* **Task**
The required output is the complete listing, copied word for word.

== Material for this task

Computed values

rhombohedral Al4 As1 In1 Sb4 (space group R3m) was studied in GGA-PBE, where its calculated band gap equals 0.00 eV.
tetragonal ordered Sc₀.₇₅Ga₀.₂₅N (space group P4/mmm) (using the Sc₃InN₄ cell parameters) was studied in GGA-PBEsol, where its polycrystalline shear modulus in the Voigt-Reuss-Hill approximation equals 123.2 GPa, its Hill-averaged Young's modulus equals 293.1 GPa, its second-order elastic constant C11 equals 358.7 GPa, its second-order elastic constant C12 equals 26.19 GPa and its second-order elastic constant C13 equals 101.0 GPa.
Within WC, orthorhombic tungsten cobalt silicide WCoSi (space group Pnma) is found to have a calculated band gap of 0.00 eV.
Within MACE-MPA-0 (machine-learned potential), orthorhombic europium magnesium oxide Eu₂MgO₃ (space group Immm) ((010) in-plane biaxial strain of -0.8%) is found to have a strain-induced change in total energy of 1.285 meV atom⁻¹ and a half-trace of the in-plane stress tensor (compression negative) of -1.845 GPa.
Within rev-vdW-DF2, trigonal vanadium platinum selenide VPt₂Se₆ (space group P3̄m1) (using the TaPt₂Se₆ cell parameters) is found to have a net spin moment of 0.13 μ_B/atom.
As measured, VRu (Pm-3m) has a volume of 13.50 Å³/atom (diffraction). CsCl-type VRu was studied in GGA-PBE, where its cell volume per atom equals 13.6 Å³/atom.
hexagonal WO3 (space group P6/mmm) was studied in rSCAN (remark: doubtful: it includes the strain energy of another functional's geometry), where its ΔE relative to P1 equals -19.17 meV atom⁻¹.
trigonal Al1 Ga1 N1 P1 (space group P3m1) ((0001) in-plane biaxial strain of -2%) was studied in PET-OMAD-S+D3(BJ) (machine-learned potential), where its wavenumber of the lowest-lying optical phonon at the Brillouin zone centre (negative if imaginary) equals 129.5 cm-1.
Within HSE06@PBE, rhombohedral sodium indium selenide NaInSe₂ (space group R3̄m) (+1.2% uniaxial deformation along [11̄00]) is found to have a calculated band gap of 1.76 eV.
When GaP (F-43m) is measured, the static permittivity is 11.1 (cubic). Within GGA-PBE, 3C-GaP is found to have a total (electronic + ionic) dielectric constant of 12.9.
When Cu (Fm-3m) is measured, the bulk modulus is 137.8 GPa. fcc Cu was studied in GGA-PBE (remark: doubtful), where its compression modulus equals 143 GPa.
rhombohedral ordered CdSe₀.₅Te₀.₅ (space group R3m) ((0001)-plane biaxial strain: -3.6%, cell clamped out of plane) was studied in GGA-PBEsol (remark: doubtful), where its strain-induced change in total energy equals 30.23 meV atom⁻¹.
orthorhombic indium zinc germanide In₂ZnGe (space group Cmcm) was studied in SevenNet-0 (machine-learned potential) (remark: doubtful: it relaxed to a cell whose proportions differ from the given one's by over 8%; without LO-TO splitting), where its highest-frequency Γ mode without LO–TO splitting equals 212 cm-1.
Within GGA-PBEsol, a sheet of HfZrSe4 is found to have a cell parameter a of 3.729 Å, a lattice parameter b of 6.443 Å, a ⟨d_NN⟩ of 2.660 Å, a distance between the outermost atomic planes of 3.155 Å, a distance from hafnium to the closest atom in its first coordination shell of 2.656 Å and a maximum distance from Hf to its first-shell neighbors of 2.660 Å.
Within r²SCAN, tetragonal Ge1 Si1 W1 (space group I4mm) (under 12 GPa) is found to have a wavenumber of the lowest-lying optical phonon at the Brillouin zone centre (negative if imaginary) of 206.0 cm-1.
monoclinic vanadium platinum telluride VPtTe₄ (space group P2/m) ((001) in-plane biaxial strain of -1.2%) was studied in GGA-PBEsol, where its mean density of states in a window of roughly ±0.2 eV centred on E_F equals 0.564 states/eV per atom, its spin polarization ratio near the Fermi energy equals 43.89 %, its largest local spin magnetic moment μ_spin equals 1.555 μB, its strain-induced change in total energy equals 1.359 meV atom⁻¹ and its half-trace of the in-plane stress tensor (compression negative) equals -0.722 GPa.
monoclinic ordered Sn₀.₂₅Si₀.₇₅O₂ (space group C2) was studied in GGA-PBE, where its calculated band gap equals 3.45 eV.
rhombohedral scandium indium oxide ScInO₃ (space group R3c) ((101̄0) in-plane biaxial strain of +1%) was studied in MACE-MPA-0 (machine-learned potential), where its strain-induced change in total energy equals 1.972 meV atom⁻¹ and its half-trace of the in-plane stress tensor (compression negative) equals 2.482 GPa.
Within GGA-PBEsol, monoclinic Al4 As5 Ga4 N3 (space group Pm) is found to have a mean N-site bond distance (CN = 4) of 2.039 Å.
Measurements on CuS (P63/mmc) find a volume of 16.96 Å³/atom (295 K, diffraction). tetragonal copper sulfide CuS (space group P4₂/mmc) was studied in LDA, where its cell volume per atom equals 17.0 Å³/atom.
Within GGA-PBE, rhombohedral ordered In₁.₅Al₀.₅O₃ (space group R3) ((101̄0) in-plane biaxial strain of +1.2%) is found to have a cell volume per atom of 12.1 Å³/atom.
Within GGA-PBEsol, orthorhombic hafnium tin oxide Hf₃SnO₈ (space group Amm2) is found to have a calculated E_g^dir of 3.054 eV.
tetragonal lanthanum cobalt aluminum oxide La₂CoAlO₆ (space group P4/mmm) was studied in PET-OMat-S (machine-learned potential), where its second-order elastic constant C44 equals 113.8 GPa, its Poisson's ratio (Hill) equals 0.237, its longitudinal wave speed c_L in a polycrystal equals 6.903 km s⁻¹, its transverse acoustic velocity v_T in polycrystalline form equals 4.053 km s⁻¹ and its θ_D from elastic constants equals 599.7 K.
monoclinic intermetallic HfCu (space group Cm) was studied in GGA-PBEsol, where its cell parameter a equals 6.419 Å, its lattice parameter b equals 8.126 Å, its unit cell dimension c equals 5.159 Å, its mass density equals 12.28 g/cm3, its ⟨d_NN⟩ equals 2.596 Å and its conventional-cell β equals 103.3 degrees.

====

* **Task response**
Computed values

rhombohedral Al4 As1 In1 Sb4 (space group R3m) was studied in GGA-PBE, where its calculated band gap equals 0.00 eV.
tetragonal ordered Sc₀.₇₅Ga₀.₂₅N (space group P4/mmm) (using the Sc₃InN₄ cell parameters) was studied in GGA-PBEsol, where its polycrystalline shear modulus in the Voigt-Reuss-Hill approximation equals 123.2 GPa, its Hill-averaged Young's modulus equals 293.1 GPa, its second-order elastic constant C11 equals 358.7 GPa, its second-order elastic constant C12 equals 26.19 GPa and its second-order elastic constant C13 equals 101.0 GPa.
Within WC, orthorhombic tungsten cobalt silicide WCoSi (space group Pnma) is found to have a calculated band gap of 0.00 eV.
Within MACE-MPA-0 (machine-learned potential), orthorhombic europium magnesium oxide Eu₂MgO₃ (space group Immm) ((010) in-plane biaxial strain of -0.8%) is found to have a strain-induced change in total energy of 1.285 meV atom⁻¹ and a half-trace of the in-plane stress tensor (compression negative) of -1.845 GPa.
Within rev-vdW-DF2, trigonal vanadium platinum selenide VPt₂Se₆ (space group P3̄m1) (using the TaPt₂Se₆ cell parameters) is found to have a net spin moment of 0.13 μ_B/atom.
As measured, VRu (Pm-3m) has a volume of 13.50 Å³/atom (diffraction). CsCl-type VRu was studied in GGA-PBE, where its cell volume per atom equals 13.6 Å³/atom.
hexagonal WO3 (space group P6/mmm) was studied in rSCAN (remark: doubtful: it includes the strain energy of another functional's geometry), where its ΔE relative to P1 equals -19.17 meV atom⁻¹.
trigonal Al1 Ga1 N1 P1 (space group P3m1) ((0001) in-plane biaxial strain of -2%) was studied in PET-OMAD-S+D3(BJ) (machine-learned potential), where its wavenumber of the lowest-lying optical phonon at the Brillouin zone centre (negative if imaginary) equals 129.5 cm-1.
Within HSE06@PBE, rhombohedral sodium indium selenide NaInSe₂ (space group R3̄m) (+1.2% uniaxial deformation along [11̄00]) is found to have a calculated band gap of 1.76 eV.
When GaP (F-43m) is measured, the static permittivity is 11.1 (cubic). Within GGA-PBE, 3C-GaP is found to have a total (electronic + ionic) dielectric constant of 12.9.
When Cu (Fm-3m) is measured, the bulk modulus is 137.8 GPa. fcc Cu was studied in GGA-PBE (remark: doubtful), where its compression modulus equals 143 GPa.
rhombohedral ordered CdSe₀.₅Te₀.₅ (space group R3m) ((0001)-plane biaxial strain: -3.6%, cell clamped out of plane) was studied in GGA-PBEsol (remark: doubtful), where its strain-induced change in total energy equals 30.23 meV atom⁻¹.
orthorhombic indium zinc germanide In₂ZnGe (space group Cmcm) was studied in SevenNet-0 (machine-learned potential) (remark: doubtful: it relaxed to a cell whose proportions differ from the given one's by over 8%; without LO-TO splitting), where its highest-frequency Γ mode without LO–TO splitting equals 212 cm-1.
Within GGA-PBEsol, a sheet of HfZrSe4 is found to have a cell parameter a of 3.729 Å, a lattice parameter b of 6.443 Å, a ⟨d_NN⟩ of 2.660 Å, a distance between the outermost atomic planes of 3.155 Å, a distance from hafnium to the closest atom in its first coordination shell of 2.656 Å and a maximum distance from Hf to its first-shell neighbors of 2.660 Å.
Within r²SCAN, tetragonal Ge1 Si1 W1 (space group I4mm) (under 12 GPa) is found to have a wavenumber of the lowest-lying optical phonon at the Brillouin zone centre (negative if imaginary) of 206.0 cm-1.
monoclinic vanadium platinum telluride VPtTe₄ (space group P2/m) ((001) in-plane biaxial strain of -1.2%) was studied in GGA-PBEsol, where its mean density of states in a window of roughly ±0.2 eV centred on E_F equals 0.564 states/eV per atom, its spin polarization ratio near the Fermi energy equals 43.89 %, its largest local spin magnetic moment μ_spin equals 1.555 μB, its strain-induced change in total energy equals 1.359 meV atom⁻¹ and its half-trace of the in-plane stress tensor (compression negative) equals -0.722 GPa.
monoclinic ordered Sn₀.₂₅Si₀.₇₅O₂ (space group C2) was studied in GGA-PBE, where its calculated band gap equals 3.45 eV.
rhombohedral scandium indium oxide ScInO₃ (space group R3c) ((101̄0) in-plane biaxial strain of +1%) was studied in MACE-MPA-0 (machine-learned potential), where its strain-induced change in total energy equals 1.972 meV atom⁻¹ and its half-trace of the in-plane stress tensor (compression negative) equals 2.482 GPa.
Within GGA-PBEsol, monoclinic Al4 As5 Ga4 N3 (space group Pm) is found to have a mean N-site bond distance (CN = 4) of 2.039 Å.
Measurements on CuS (P63/mmc) find a volume of 16.96 Å³/atom (295 K, diffraction). tetragonal copper sulfide CuS (space group P4₂/mmc) was studied in LDA, where its cell volume per atom equals 17.0 Å³/atom.
Within GGA-PBE, rhombohedral ordered In₁.₅Al₀.₅O₃ (space group R3) ((101̄0) in-plane biaxial strain of +1.2%) is found to have a cell volume per atom of 12.1 Å³/atom.
Within GGA-PBEsol, orthorhombic hafnium tin oxide Hf₃SnO₈ (space group Amm2) is found to have a calculated E_g^dir of 3.054 eV.
tetragonal lanthanum cobalt aluminum oxide La₂CoAlO₆ (space group P4/mmm) was studied in PET-OMat-S (machine-learned potential), where its second-order elastic constant C44 equals 113.8 GPa, its Poisson's ratio (Hill) equals 0.237, its longitudinal wave speed c_L in a polycrystal equals 6.903 km s⁻¹, its transverse acoustic velocity v_T in polycrystalline form equals 4.053 km s⁻¹ and its θ_D from elastic constants equals 599.7 K.
monoclinic intermetallic HfCu (space group Cm) was studied in GGA-PBEsol, where its cell parameter a equals 6.419 Å, its lattice parameter b equals 8.126 Å, its unit cell dimension c equals 5.159 Å, its mass density equals 12.28 g/cm3, its ⟨d_NN⟩ equals 2.596 Å and its conventional-cell β equals 103.3 degrees.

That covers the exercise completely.